The heart of this approach is to first capture a token in an interactive session:

gm_auth("user@example.com", cache = FALSE)
# interactive OAuth dance in the browser happens HERE
gm_token_write(
  path = ".secrets/gmailr-token.rds",
  key = "SUPER_SECRET_ENCRYPTION_KEY"
)

then reload it in a subsequent non-interactive session:

gm_auth(token = gm_token_read(
  ".secrets/gmailr-token.rds",
  key = "SUPER_SECRET_ENCRYPTION_KEY"
))

Progress on The Great Renaming

Unfortunately, there is considerable overlap between some obvious function names in an email-related package (e.g. “body”, “date”, “message”) and pre-existing functions in base R (e.g.  body(), date(), message()). From very early on, gmailr exported several functions with regrettable name collisions, as evidenced at the beginning of this post when we called library(gmailr).

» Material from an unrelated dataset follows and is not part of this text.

DFT results

- barium monoxide (BaO) [Pm-3m, cubic], on the lattice of SrO: WC directional harmonic mean hole mass ⟨1/m$_{h}$*⟩⁻¹ 0.812 m_e
- K$_{2}$HgSiSe$_{4}$ [I-42m, tetragonal]: DFT (PBEsol) (remark: doubtful) conduction-band effective mass 0.51 m_e
- CsRbRhCl4Br2 [I-4m2]: PET-OMat-S (machine-learned potential) G$_{VRH}$ 4.84 GPa, polycrystalline Young's modulus (Hill) 12.48 GPa, c$_{11}$ 17.04 GPa, c$_{12}$ 6.89 GPa, c$_{13}$ 7.54 GPa, c$_{33}$ 11.69 GPa
- PdCo$_{2}$Sn$_{4}$ [R-3m, rhombohedral]: DFT (r2SCAN) V/N 19 Å³/atom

In version 1.0.0 (released 2019-08-30), the process of addressing this problem kicked off. At that time, gmailr adopted a universal gm_ prefix for its functions and soft deprecated the legacy functions. Here’s an indicative sample of the function replacements:

In version 2.0.0, the legacy functions are hard deprecated and you should expect them to be removed in the next release of gmailr. I don’t expect there to be much (any?) surviving usage of these functions, but it’s definitely time to eliminate any remaining usage.

Use the native pipe

gmailr is designed to be very pipe friendly and it leads to very natural code that builds up a message from its parts:

msg <-
  gm_mime() |>
  gm_to("recipient@example.com") |>
  gm_from("sender@example.com") |>
  gm_subject("Hello, world!") |>
  gm_text_body("I come in peace.")

gmailr predates the introduction of the native pipe, in R 4.1, and therefore, historically, it has re-exported %>%, the magrittr pipe, for user convenience. The magrittr pipe also featured heavily in gmailr’s documentation.

In the v2.0.0 release, I’ve removed the magrittr dependency and now use the native pipe operator |> in all documentation (gmailr never used the pipe internally). The purrr package pioneered this maneuver, within the tidyverse, and gmailr uses the same techniques to resolve the tension between the new usage of the base pipe and the tidyverse policy of supporting older R versions. You can learn more about the pipe transition in the blog post Differences between the base R and magrittr pipes.

Acknowledgements

A big thank you to all those who have contributed to gmailr since the v1.0.0 release:

@absuag, @aeburger, @andresxmv, @batpigandme, @beib, @careercoachme, @chuagh74, @cstangor, @EeethB, @enricodata, @FJCC, @hadley, @HadyShaaban, @ismayc, @j450h1, @janebunr, @jcheng5, @JeffreyCHoover, @jennybc, @jimhester, @jonmichael-caldwell, @jreid88, @Karlheinzniebuhr, @kputschko, @KryeKuzhinieri, @laurenmarietta, @lwjohnst86, @maelle, @majazaloznik, @maticabgd, @MCOtto, @meheszlev, @Mr-Hadoop-Hotshot, @Niekuba, @norcalbiostat, @Patrikios, @pschloss, @pythiantech, @randy3k, @ratnexa, @sanjmeh, @sdisav, @sommerhd-royals, @statnmap, @tariuk, @tvroylandt, @vinaybugz, and @VincentGuyader.


  1. The subject argument of gm_auth() is also new and facilitates the use of a service account to impersonate a user. ↩︎

  2. The full OAuth dance is not necessary in subsequent R sessions, though, by default gmailr is very conservative and asks for permission to use and refresh an existing token. This is, of course, configurable. ↩︎